The crypto market has lost over $1 trillion in value since Jan., with Bitcoin and Ether declining 38% and 48%, respectively. And this month’s failure of the stablecoin TerraUSD has done nothing to improve the bearish mood around the space, prompting many to ask whether we’re in the midst of a “cryptocurrency winter.”
This week, however, crypto investors have received some much-needed assistance from an unexpected company: JPMorgan Chase.
The investment bank’s strategists, headed by Nikolaos Panigirtzoglou, stated in a Wednesday note that they think Bitcoin has “huge upside potential.”
The strategists kept their $38,000 value target for BTC, which implies a potential 29 percent increase from the crypto’s Wednesday trading level of $29,430.
“Going forward, we expect Bitcoin and other cryptocurrency markets to appreciate,” the experts added.
JPMorgan now considers digital assets and hedge funds to be its “preferred” asset classes, with real estate having been relegated to the sidelines as mortgage rates climb. Alternative investments, on the other hand, have been downgraded by the investment bank’s experts to “underweight” from “overweight,” owing in part to persistent macroeconomic issues.

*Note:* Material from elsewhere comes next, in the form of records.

Relaxed structures: TiCoAgAl

Films of TiCoAgAl with (110) faces were cut to different thicknesses. Each has the bulk's composition, and bare surfaces. The in-plane lattice was held at the bulk's, and all atoms relaxed.

The (110) surface of TiCoAgAl (P4mm), 4.0 Å film, relaxed in r2SCAN:
8
Lattice="7.0136 0 0 0 4.03 0 0 0 15.0088" pbc="T T F"
Al 5.563 0 6.325
Ti 1.266 0 6.431
Ag 3.707 2.015 6.553
Co 6.998 2.015 6.687
Co 6.998 0 8.322
Ag 3.707 0 8.456
Ti 1.266 2.015 8.578
Al 5.563 2.015 8.684

The (110) surface of TiCoAgAl (P4mm), 4.0 Å film, relaxed in PBEsol:
8
Lattice="6.9519 0 0 0 4.0175 0 0 0 15.0088" pbc="T T F"
Ti 1.293 0 6.449
Al 5.493 0 6.357
Ag 3.632 2.009 6.557
Co 0.009 2.009 6.688
Co 0.009 0 8.321
Ag 3.632 0 8.452
Ti 1.293 2.009 8.56
Al 5.493 2.009 8.652

The (110) surface of TiCoAgAl (P4mm), 8.0 Å film, relaxed in r2SCAN:
16
Lattice="7.0136 0 0 0 4.03 0 0 0 19.0265" pbc="T T F"
Ti 1.251 0 6.385
Al 5.545 0 6.404
Ag 3.714 2.015 6.467
Co 6.965 2.015 6.691
Ti 1.475 2.015 8.433
Co 0.001 0 8.507
Ag 3.587 0 8.461
Al 5.517 2.015 8.545
Al 5.517 0 10.482
Co 0.001 2.015 10.519
Ti 1.475 0 10.594
Ag 3.587 2.015 10.565
Co 6.965 0 12.335
Ag 3.714 0 12.559
Ti 1.251 2.015 12.642
Al 5.545 2.015 12.623

The (110) surface of TiCoAgAl (P4mm), 8.0 Å film, relaxed in PBEsol:
16
Lattice="6.9519 0 0 0 4.0175 0 0 0 19.0265" pbc="T T F"
Ti 1.267 0 6.443
Al 5.487 0 6.382
Ag 3.662 2.009 6.482
Co 6.909 2.009 6.697
Ag 3.564 0 8.465
Co 6.941 0 8.499
Ti 1.471 2.009 8.46
Al 5.457 2.009 8.541
Al 5.457 0 10.485
Co 6.941 2.009 10.528
Ti 1.471 0 10.567
Ag 3.564 2.009 10.561
Co 6.909 0 12.329
Ag 3.662 0 12.545
Ti 1.267 2.009 12.583
Al 5.487 2.009 12.644

The (110) surface of TiCoAgAl (P4mm), 12.1 Å film, relaxed in r2SCAN:
24
Lattice="7.0136 0 0 0 4.03 0 0 0 23.0442" pbc="T T F"
Al 5.564 0 6.368
Ag 3.707 2.015 6.424
Ti 1.268 0 6.453
Co 6.976 2.015 6.702
Ag 3.609 0 8.395
Co 6.973 0 8.523
Ti 1.483 2.015 8.467
Al 5.511 2.015 8.518
Ti 1.469 0 10.516
Al 5.502 0 10.508
Ag 3.627 2.015 10.481
Co 6.913 2.015 10.54
Co 6.913 0 12.504
Ti 1.469 2.015 12.528
Al 5.502 2.015 12.536
Ag 3.627 0 12.563
Al 5.511 0 14.526
Co 6.973 2.015 14.521
Ti 1.483 0 14.577
Ag 3.609 2.015 14.65
Co 6.976 0 16.342
Ag 3.707 0 16.621
Ti 1.268 2.015 16.591
Al 5.564 2.015 16.676

The (110) surface of TiCoAgAl (P4mm), 12.1 Å film, relaxed in PBEsol:
24
Lattice="6.9519 0 0 0 4.0175 0 0 0 23.0442" pbc="T T F"
Al 5.503 0 6.363
Ti 1.282 0 6.504
Ag 3.66 2.009 6.46
Co 6.911 2.009 6.709
Ag 3.583 0 8.421
Co 6.912 0 8.52
Ti 1.477 2.009 8.483
Al 5.454 2.009 8.53
Ti 1.456 0 10.51
Al 5.449 0 10.514
Ag 3.583 2.009 10.492
Co 6.87 2.009 10.543
Co 6.87 0 12.501
Ti 1.456 2.009 12.534
Al 5.449 2.009 12.53
Ag 3.583 0 12.553
Al 5.454 0 14.514
Co 6.912 2.009 14.524
Ti 1.477 0 14.562
Ag 3.583 2.009 14.623
Co 6.911 0 16.335
Ti 1.282 2.009 16.541
Ag 3.66 0 16.584
Al 5.503 2.009 16.681

The (110) surface of TiCoAgAl (P4mm), 16.1 Å film, relaxed in r2SCAN:
32
Lattice="7.0136 0 0 0 4.03 0 0 0 27.0619" pbc="T T F"
Ti 1.268 0 6.405
Al 5.563 0 6.373
Ag 3.706 2.015 6.422
Co 6.984 2.015 6.688
Ag 3.585 0 8.388
Ti 1.475 2.015 8.444
Co 7.001 0 8.516
Al 5.514 2.015 8.507
Ti 1.449 0 10.546
Al 5.505 0 10.486
Ag 3.617 2.015 10.462
Co 6.923 2.015 10.524
Ag 3.643 0 12.51
Co 6.91 0 12.513
Ti 1.48 2.015 12.55
Al 5.515 2.015 12.517
Ti 1.48 0 14.512
Al 5.515 0 14.545
Co 6.91 2.015 14.549
Ag 3.643 2.015 14.552
Co 6.923 0 16.538
Ti 1.449 2.015 16.516
Ag 3.617 0 16.6
Al 5.505 2.015 16.576
Co 7.001 2.015 18.546
Ti 1.475 0 18.618
Al 5.514 0 18.555
Ag 3.585 2.015 18.674
Co 6.984 0 20.374
Ag 3.706 0 20.639
Ti 1.268 2.015 20.657
Al 5.563 2.015 20.689

The (110) surface of TiCoAgAl (P4mm), 16.1 Å film, relaxed in PBEsol:
32
Lattice="6.9519 0 0 0 4.0175 0 0 0 27.0619" pbc="T T F"
Al 5.505 0 6.371
Ti 1.284 0 6.493
Ag 3.663 2.009 6.467
Co 6.916 2.009 6.71
Ag 3.575 0 8.427
Co 6.921 0 8.524
Ti 1.478 2.009 8.477
Al 5.457 2.009 8.531
Ti 1.446 0 10.521
Al 5.455 0 10.512
Ag 3.58 2.009 10.488
Co 6.869 2.009 10.543
Ag 3.584 0 12.519
Co 6.873 0 12.523
Ti 1.455 2.009 12.533
Al 5.456 2.009 12.528
Ti 1.455 0 14.529
Al 5.456 0 14.534
Ag 3.584 2.009 14.543
Co 6.873 2.009 14.539
Co 6.869 0 16.519
Ti 1.446 2.009 16.541
Al 5.455 2.009 16.55
Ag 3.58 0 16.574
Al 5.457 0 18.531
Co 6.921 2.009 18.538
Ti 1.478 0 18.585
Ag 3.575 2.009 18.635
Co 6.916 0 20.352
Ag 3.663 0 20.595
Ti 1.284 2.009 20.569
Al 5.505 2.009 20.691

The crypto shift at JPMorgan
JPMorgan has made significant progress in the crypto industry since 2021, when it granted its wealth management customers access to six cryptocurrency funds, including the Grayscale BTC Trust. In February, the bank announced that it would be making a “strategic investment” in TRM Labs.
Despite Jamie Dimon’s history as a crypto antagonist, the CEO has said that the firm will invest in blockchain technology. In October 2017, he labeled Bitcoin a “fraud” and claimed that the leading cryptocurrency was “worthless.”
Despite his reservations, Dimon said that his clients are “adults” who are free to make their own decisions. “So if they want to acquire Bitcoin, we cannot custody it, but we can provide them with real, as clean as possible access.”
Since then, Jamie Dimon’s position on crypto has remained negative, but he praised blockchain technology at the Wall Street Journal’s CEO Summit in May, stating that it has shown to be a useful innovation.
On Wednesday, JPMorgan’s traders suggested that despite the newest crypto sell-off, there is zero evidence that venture capital funding in the industry is decreasing. To their argument, Andreessen Horowitz, a VC firm, announced on Wednesday that it had raised $4.5 billion for its fourth cryptocurrency fund in order to take advantage of falling prices.